> WHAT IS BEING ASKED
According to the discussion about refinishing a dining table, how much did the oak veneered leaf dining table cost?

> EXCERPTED TEXT

-.-.-

Our dining table has suffered the ravages of family life for 20 years or
so and the top has quite a few dings and scratches. It's not
particularly valuable but the finish is very attractive so I'd prefer to
try to repair the scratches and refinish it - any suggestions about
where to get the necessary info?
On 16/01/2011 17:23, Mungo "Two Sheds" Toadfoot wrote:
Yup - I use it all the time. There's a huge amount of info and no way to
filter good from bad. I was hoping for some suggestions based on
personal practical experience (I admit I could have worded the question
Mungo "Two Sheds" Toadfoot ( firstname.lastname@example.org) wibbled on Sunday 16
January 2011 18:52:
Yep - I have leant more about wood routing that I could ever do from a book
- my mode of learning is to watch something in action. It also makes a lot
of helpful information put out here fall into context better IME.
On 16/01/2011 18:52, Mungo "Two Sheds" Toadfoot wrote:
Surprisingly I hadn't thought of Youtube - good idea!
Sadly, having stumbled over a very nice mango-wood table/chairs while
looking for something else I'm now getting tempted to replace rather
NoSpam ( email@example.com) wibbled on Sunday 16 January 2011 16:09:
Solid mahogany? Or veneer?
I got a long long with some *very* mild sanding of an oak veneered leaf
dining table I got for 25 quid (the danger was going through the veneer).
If solid, you can obviously take more off.
As to the scratches - will they sand out, do you want to fill them or even
leave them as a "feature of antiquity" (it's not as daft as it sounds).
For filling - wait for someone else. There are certainly magic compounds but
I know not what to recommend.
What sort of finish are you after? Again, there are many choices, including:
a) Plain waxing (again, wait for someone to recommend the best) - not so
robust but trivial to repolish from time to time once the base wax is
established. Hardwood lab benches lasted for decades of abject chemical and
heat abuse by being waxed often. Howver, if you want a "pristine" look, a
waxed finish may mark quickly with spilt liquid or heat.
b) Oils of various sorts.
c) Varnish. Personally if going down this route, I wouldn't use polyurethane
- but rather something like Rustins "Bar Top" which has been recommended
here many times. Not so easy to apply but supposed to be the most bastard
hardwaring finish available.
d) "Treatex" which is a proprietary blend of oils and waxes. I like it where
I want a non polished "real wood" look and feel (I used it on all my oak
skiting and architrave) - couple of coats leave the wood texture still
feelable but offers some protection. Easy to rag another coat on later. Not
likely to give you a traditional polished look.

-.-.-

> STORED DATA
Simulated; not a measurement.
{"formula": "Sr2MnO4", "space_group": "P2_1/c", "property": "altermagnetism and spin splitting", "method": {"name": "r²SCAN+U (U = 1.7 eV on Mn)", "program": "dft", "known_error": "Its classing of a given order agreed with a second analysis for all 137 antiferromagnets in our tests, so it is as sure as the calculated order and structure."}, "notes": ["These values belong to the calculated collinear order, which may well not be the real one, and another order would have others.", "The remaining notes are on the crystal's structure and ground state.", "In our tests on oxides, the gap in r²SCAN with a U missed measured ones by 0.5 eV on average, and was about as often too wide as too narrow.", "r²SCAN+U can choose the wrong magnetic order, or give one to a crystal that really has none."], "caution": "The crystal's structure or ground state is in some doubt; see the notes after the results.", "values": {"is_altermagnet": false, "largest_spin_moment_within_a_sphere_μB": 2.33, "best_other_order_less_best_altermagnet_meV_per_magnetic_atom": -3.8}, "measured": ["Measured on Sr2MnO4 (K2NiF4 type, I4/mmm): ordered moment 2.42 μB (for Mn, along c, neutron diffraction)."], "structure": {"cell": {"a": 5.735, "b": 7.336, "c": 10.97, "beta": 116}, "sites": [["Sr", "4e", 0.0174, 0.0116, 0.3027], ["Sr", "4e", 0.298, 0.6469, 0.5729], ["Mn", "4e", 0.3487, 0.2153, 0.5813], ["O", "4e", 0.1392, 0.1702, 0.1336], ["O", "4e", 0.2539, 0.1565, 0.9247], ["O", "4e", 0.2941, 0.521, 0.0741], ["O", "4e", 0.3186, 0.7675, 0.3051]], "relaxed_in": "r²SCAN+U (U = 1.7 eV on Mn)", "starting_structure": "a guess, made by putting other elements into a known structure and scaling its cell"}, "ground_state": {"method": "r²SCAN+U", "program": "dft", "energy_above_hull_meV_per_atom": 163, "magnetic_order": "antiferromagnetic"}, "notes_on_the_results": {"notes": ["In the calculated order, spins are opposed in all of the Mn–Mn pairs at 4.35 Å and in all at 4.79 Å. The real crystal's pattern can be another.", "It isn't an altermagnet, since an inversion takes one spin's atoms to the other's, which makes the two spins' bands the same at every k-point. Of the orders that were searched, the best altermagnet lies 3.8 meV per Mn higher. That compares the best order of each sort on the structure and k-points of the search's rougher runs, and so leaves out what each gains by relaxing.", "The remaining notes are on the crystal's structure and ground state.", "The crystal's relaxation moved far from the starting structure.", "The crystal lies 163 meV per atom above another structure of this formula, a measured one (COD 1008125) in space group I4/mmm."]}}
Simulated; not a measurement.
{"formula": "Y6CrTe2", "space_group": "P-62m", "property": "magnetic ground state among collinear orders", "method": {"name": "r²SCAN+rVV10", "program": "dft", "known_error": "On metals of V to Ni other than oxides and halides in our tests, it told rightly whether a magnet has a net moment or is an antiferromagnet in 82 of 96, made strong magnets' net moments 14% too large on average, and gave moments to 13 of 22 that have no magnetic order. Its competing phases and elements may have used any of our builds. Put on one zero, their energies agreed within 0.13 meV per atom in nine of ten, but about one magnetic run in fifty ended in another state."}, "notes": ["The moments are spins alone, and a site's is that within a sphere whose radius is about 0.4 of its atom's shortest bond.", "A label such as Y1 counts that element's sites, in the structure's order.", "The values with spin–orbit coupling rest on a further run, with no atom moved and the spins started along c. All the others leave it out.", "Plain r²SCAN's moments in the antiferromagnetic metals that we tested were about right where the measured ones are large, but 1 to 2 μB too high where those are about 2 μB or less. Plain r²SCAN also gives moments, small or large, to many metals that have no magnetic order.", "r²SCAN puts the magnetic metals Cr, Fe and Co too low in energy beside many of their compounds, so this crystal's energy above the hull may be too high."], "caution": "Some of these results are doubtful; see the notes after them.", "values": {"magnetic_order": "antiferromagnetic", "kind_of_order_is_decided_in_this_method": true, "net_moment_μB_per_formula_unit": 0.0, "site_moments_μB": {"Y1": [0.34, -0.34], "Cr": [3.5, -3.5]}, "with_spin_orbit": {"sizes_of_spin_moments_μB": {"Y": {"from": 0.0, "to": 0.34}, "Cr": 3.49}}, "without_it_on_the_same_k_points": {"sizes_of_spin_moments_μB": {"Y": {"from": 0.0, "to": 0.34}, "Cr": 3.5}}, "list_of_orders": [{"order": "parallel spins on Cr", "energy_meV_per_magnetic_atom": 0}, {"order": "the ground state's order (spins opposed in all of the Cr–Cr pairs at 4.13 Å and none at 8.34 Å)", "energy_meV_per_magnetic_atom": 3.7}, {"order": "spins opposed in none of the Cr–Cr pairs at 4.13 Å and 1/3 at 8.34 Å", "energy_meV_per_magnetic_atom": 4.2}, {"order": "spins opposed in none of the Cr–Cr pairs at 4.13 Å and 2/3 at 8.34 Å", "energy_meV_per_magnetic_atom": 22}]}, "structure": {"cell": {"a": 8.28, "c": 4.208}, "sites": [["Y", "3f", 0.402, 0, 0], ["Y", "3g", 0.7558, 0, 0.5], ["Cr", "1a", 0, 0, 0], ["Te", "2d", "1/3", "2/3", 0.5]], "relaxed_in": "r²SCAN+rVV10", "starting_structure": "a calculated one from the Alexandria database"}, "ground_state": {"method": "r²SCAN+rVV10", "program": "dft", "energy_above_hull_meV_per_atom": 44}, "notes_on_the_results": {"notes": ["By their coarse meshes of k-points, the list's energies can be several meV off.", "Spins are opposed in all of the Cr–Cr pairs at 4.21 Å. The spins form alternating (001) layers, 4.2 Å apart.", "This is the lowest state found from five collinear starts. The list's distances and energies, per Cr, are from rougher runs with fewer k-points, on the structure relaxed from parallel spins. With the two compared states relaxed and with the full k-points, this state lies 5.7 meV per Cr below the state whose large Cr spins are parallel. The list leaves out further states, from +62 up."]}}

-.-.-

> SOLUTION FOR THIS EXERCISE
25 quid.